### WHAT THIS TASK INVOLVES
The job is to find each line in the entries holding the string "half" and copy that line.

### DATA IN THIS EXERCISE
Computed values

crystal; space group; case; functional; remark; result; observed
Sn₂S₃Se; P3m1; -; PBE+D3(BJ); -; lowest optical phonon at the zone centre (negative if imaginary) 28.73 cm⁻¹; -
AlNiF₅; C2/m; +0.8% biaxial strain in the (001) plane; PBEsol+U; -; magnetic moment 0.00 μB per atom; -
Si2GeO6; C2; -; DFT (PBEsol); -; theoretical band gap 4.68 eV; -
A-type yttria; -; +1% biaxial strain in the (0001) plane; DFT (PBEsol); -; hole mass (harmonic mean over directions) 0.883 m_e; -
ThGa2; P6/mmm; +1.5% biaxial strain in the (0001) plane, other dimensions held; DFT (PBEsol); -; "mean distance to the nearest neighbour 2.729 Å; shortest distance from Ga to its first shell of neighbours 2.473 Å; longest distance from Ga to its first shell of neighbours 2.473 Å"; -
InAg₂Au; P3m1; -2.4% biaxial strain in the (11-20) plane; DFT (PBE); -; "lattice constant a 3.065 Å; lattice constant c 9.203 Å; density 11.34 g/cm³; mean distance to the nearest neighbour 2.885 Å; shortest distance from In to its first shell of neighbours 2.922 Å; longest distance from In to its first shell of neighbours 3.219 Å"; -
indium(III) sulfide; R-3m; -; PBE+D3(BJ); without LO-TO splitting; highest zone-center phonon 288 cm⁻¹; In2S3 (tetragonal defect spinel, I41/amd): highest zone-centre phonon 367 cm⁻¹ (Raman scattering)
FeAlBi₂O₆; Cm; on the lattice of Bi2RuFeO6; DFT (PBE); -; "mean distance to the nearest neighbour 1.957 Å; mean distance from the Al site to its 6 nearest neighbours 2.002 Å"; -
Al4PAs2Sb; Pm; +0.8% uniaxial strain along [001]; DFT-LDA; doubtful; hole mass (harmonic mean over directions) 0.364 m_e; -
Be₂KBO₃F₂; R32; at 10 GPa; DFT (PBEsol); -; change in volume -24.85 %; -
molybdenum diboride; P6₃/mmc; +1.5% uniaxial strain along [1-100]; DFT (PBEsol); -; "density of states within about 0.4 eV of the Fermi level 0.279 states/eV per atom; energy relative to the unstrained cell 3.203 meV/atom; uniaxial stress, positive in tension 7.865 GPa"; -
CdGePb₂O₄; I4mm; -; rVV10; doubtful; electron effective mass 3.18 electron masses; -
PtHfS₂Se₂; Pm; +6.75% shear strain between [010] and [100]; PBE+D3(BJ); -; lowest optical phonon at the zone centre (negative if imaginary) 73.54 cm⁻¹; -
Mg₆Cd₂S₅Se₃; P3m1; -1.5% biaxial strain in the (0001) plane; PBE0@PBE; -; theoretical smallest direct gap 2.957 eV; -
AlTa₃C₂; P6₃/mmc; +3% uniaxial strain along [0001]; DFT-LDA; -; "lattice constant a 3.045 Å; lattice constant c 19.58 Å; density 12.55 g/cm³; mean distance to the nearest neighbour 2.296 Å; shortest distance from Ta to its first shell of neighbours 2.171 Å; longest distance from Ta to its first shell of neighbours 2.203 Å"; unstrained AlTa3C2 (P63/mmc): a = 3.09, c = 19.135 Å (293 K, diffraction), density 12.2 g/cm³ (theoretical density from lattice parameters)
Ba2BiTaO6; Pmm2; -; rVV10; -; "density 6.988 g/cm³; mean distance to the nearest neighbour 2.152 Å; lattice constant a 4.093 Å; lattice constant b 8.006 Å; lattice constant c 5.516 Å; mean distance from the Ba site to its 6 nearest neighbours 2.827 Å"; -
Pd₂Ni₂GeSi₃; Pm; -; DFT (PBEsol); -; mean distance from the Ni site to its 10 nearest neighbours 2.539 Å; -
AlTiO₃; R3c; -; DFT (PBEsol); -; formation energy -2.95 eV per atom; -
Ag3Cu3Sn2; Pm; +3% uniaxial strain along [100], other dimensions held; DFT (PBE); -; "energy relative to the unstrained cell 4.483 meV/atom; uniaxial stress, positive in tension 2.747 GPa"; -
Sn₂NiCu₃Ag₂; Pm; -2.4% biaxial strain in the (001) plane; DFT (PBE); -; "longest distance from Cu to its first shell of neighbours 3.205 Å; strain normal to the (001) plane 4.010 %"; -
V₂NbTaO₁₀; Pm; +2.25% shear strain between [010] and [100]; PW91; -; theoretical band gap 1.61 eV; -
silicon; -; two-dimensional (2D) nanosheet; DFT (PBE); -; mean in-plane Young's modulus of the sheet 70.05 N/m; -
2H-tungsten diselenide; -; +2% biaxial strain in the (0001) plane; DFT-LDA; -; volume 20.1 Å³ per atom; unstrained WSe2 (P63/mmc): volume 20.26 Å³/atom (diffraction)
Ag₂IBr; P4/mmm; -; DFT (PBE); -; volume 27.1 Å³ per atom; -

{"compound": "MnTe", "space_group": "P63/mmc", "system": "at 4 GPa", "method": "PBE", "remark": "doubtful", "near-Fermi-level density of states (DOS, window half-width ≈ 0.2 eV) [states/eV per atom]": 0.457}
{"compound": "PbSb2Te4", "space_group": "I-4m2", "method": "MACE-MPA-0 (machine-learned potential)", "frequency of the lowest Γ-point optical mode (negative values denote imaginary frequencies) [cm-1]": -104.1}
{"compound": "alpha-MoSi2", "space_group": "I4/mmm", "system": "at 6 GPa", "method": "PET-OMAD-S (machine-learned potential)", "frequency of the lowest Γ-point optical mode (negative values denote imaginary frequencies) [cm-1]": 290.6}
{"compound": "MoSSe", "system": "atomically thin sheet, +2% biaxial strain in its plane", "method": "PBE", "frequency of the lowest Γ-point optical mode (negative values denote imaginary frequencies) [cm-1]": 196.6}
{"compound": "TiNi15Al4", "space_group": "P4/mmm", "system": "+1.5% biaxial strain in the (110) plane, other dimensions held", "method": "EAM (force field)", "strain energy per atom [meV per atom]": 4.288, "mean in-plane stress σ_∥ (positive = tensile) [GPa]": 3.543}
{"compound": "Au3Pd3In2Sn", "space_group": "P3m1", "method": "PBE", "volume [Å³/atom]": 19.5}
{"compound": "CdBeSeTe", "space_group": "P3m1", "method": "HSE06", "computed lowest direct bandgap [eV]": 2.087}
{"compound": "TaNbN", "space_group": "Cm", "system": "-1.6% biaxial strain in the (001) plane", "method": "PBE", "computed band-gap energy [eV]": 0.00}
{"compound": "ordered Mg0.75Cd0.25O", "space_group": "Cm", "system": "at 6 GPa", "method": "LDA", "m_e* [mₑ]": 0.29}
{"compound": "SnCuO2", "space_group": "P4mm", "method": "PBEsol", "near-Fermi-level density of states (DOS, window half-width ≈ 0.2 eV) [states/eV per atom]": 0.476, "average v_F [10⁵ m/s]": 3.082}
{"compound": "WVO4", "space_group": "I-4m2", "method": "r2SCAN", "remark": "doubtful: it includes the strain energy of another functional's geometry", "formation energy from the elements [eV per atom]": -2.26}
{"compound": "HfZrN2F2", "space_group": "P-4m2", "method": "PET-MAD-S 1.6 (machine-learned potential)", "frequency of the lowest Γ-point optical mode (negative values denote imaginary frequencies) [cm-1]": 83.48}
{"compound": "In2GaAlO6", "space_group": "R3", "method": "PBE+D3", "volume [Å³/atom]": 11.2}
{"compound": "RuTi", "space_group": "Pm-3m", "system": "on the lattice of RuZr", "method": "LDA", "remark": "without LO-TO splitting", "highest-frequency Γ mode without LO–TO splitting [cm-1]": 134}
{"compound": "InGaAl5As7", "space_group": "Cm", "system": "-2% uniaxial strain along [010]", "method": "vdW-DF-C09", "computed band-gap energy [eV]": 1.07}
{"compound": "Ge3Br2I4", "space_group": "P-3m1", "system": "+1% biaxial strain in the (0001) plane", "method": "rev-vdW-DF2", "volume [Å³/atom]": 34.2}
{"compound": "Sc3InAl2N6", "space_group": "Cm", "method": "PBE", "computed band-gap energy [eV]": 1.20}
{"compound": "V2WTa", "space_group": "Fm-3m", "method": "PBE", "computed band-gap energy [eV]": 0.00}
{"compound": "GeSi5", "space_group": "P3m1", "system": "+1.5% biaxial strain in the (0001) plane", "method": "PBEsol", "unit-cell parameter a [Å]": 3.926, "length of lattice vector c [Å]": 9.408, "density ρ [g/cm^3]": 2.817, "⟨d_NN⟩ [Å]": 2.368, "d_min(Ge–first shell) [Å]": 2.403, "longest Ge–X distance (X = first-shell neighbor) [Å]": 2.404}
{"compound": "PtNiGeSi", "space_group": "Pm", "method": "PBE", "d_min(Pt–first shell) [Å]": 2.459, "longest Pt–X distance (X = first-shell neighbor) [Å]": 3.087}
{"compound": "SnFeGe", "space_group": "Ima2", "system": "no spin", "method": "PBEsol", "volume [Å³/atom]": 15.7}
{"compound": "orthorhombic NiGe", "space_group": "Pnma", "method": "PBEsol", "unit-cell parameter a [Å]": 5.321, "b [Å]": 3.439, "length of lattice vector c [Å]": 5.736, "density ρ [g/cm^3]": 8.311, "⟨d_NN⟩ [Å]": 2.324, "d_min(Ni–first shell) [Å]": 2.324, "measured": "a = 5.4, b = 3.45, c = 5.85 Å (powder, X-ray diffraction, on the paper's own axes)"}
{"compound": "zinc blende cadmium telluride", "system": "-1% uniaxial strain along [111]", "method": "WC", "computed band-gap energy [eV]": 0.58, "measured": "unstrained CdTe (F-43m): band gap = 1.56 eV (bulk)"}
{"compound": "thortveitite-type indium disilicate", "system": "+1% biaxial strain in the (001) plane", "method": "PBEsol", "longest In–X distance (X = first-shell neighbor) [Å]": 2.263, "strain along the (001) plane normal [%]": -1.101}
{"compound": "PbFeBO4", "space_group": "Pnma", "method": "PBE+U", "formation energy from the elements [eV per atom]": -2.10}
{"compound": "B2 thallium(I) chloride", "method": "PBEsol", "remark": "without LO-TO splitting", "highest-frequency Γ mode without LO–TO splitting [cm-1]": 53, "measured": "zone-centre TO phonon = 64 cm⁻¹ (far-infrared spectroscopy)"}
{"compound": "Sb3V3N8", "space_group": "Pm", "method": "rev-vdW-DF2", "remark": "doubtful: it includes the strain energy of another functional's geometry", "formation energy from the elements [eV per atom]": -0.18}
{"compound": "Pb3Ge3WO12", "space_group": "R3", "system": "+2% biaxial strain in the (0001) plane", "method": "PBE", "m_e* [mₑ]": 2.30}
{"compound": "Pb4Sn2Se4TeS", "space_group": "Amm2", "method": "r2SCAN", "remark": "doubtful: the gap is so narrow that the bands may be crossed or inverted", "computed lowest direct bandgap [eV]": 0.099}
{"compound": "α-MgCl2", "space_group": "R-3m", "system": "+2% biaxial strain in the (0001) plane", "method": "GW (G₀W₀@PBE)", "computed lowest direct bandgap [eV]": 7.846, "measured": "unstrained MgCl2 (R-3m): band gap = 9.2 eV"}
{"compound": "In2GaAl2P5", "space_group": "R3m", "method": "PET-MAD-S 1.6+D3(BJ) (machine-learned potential)", "elastic stiffness constant C44 [GPa]": 34.85}
{"compound": "CdSnS2", "space_group": "P4/mmm", "method": "PBEsol", "frequency of the lowest Γ-point optical mode (negative values denote imaginary frequencies) [cm-1]": 51.29}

### RESULT OF THE EXERCISE
{"compound": "MnTe", "space_group": "P63/mmc", "system": "at 4 GPa", "method": "PBE", "remark": "doubtful", "near-Fermi-level density of states (DOS, window half-width ≈ 0.2 eV) [states/eV per atom]": 0.457}
{"compound": "SnCuO2", "space_group": "P4mm", "method": "PBEsol", "near-Fermi-level density of states (DOS, window half-width ≈ 0.2 eV) [states/eV per atom]": 0.476, "average v_F [10⁵ m/s]": 3.082}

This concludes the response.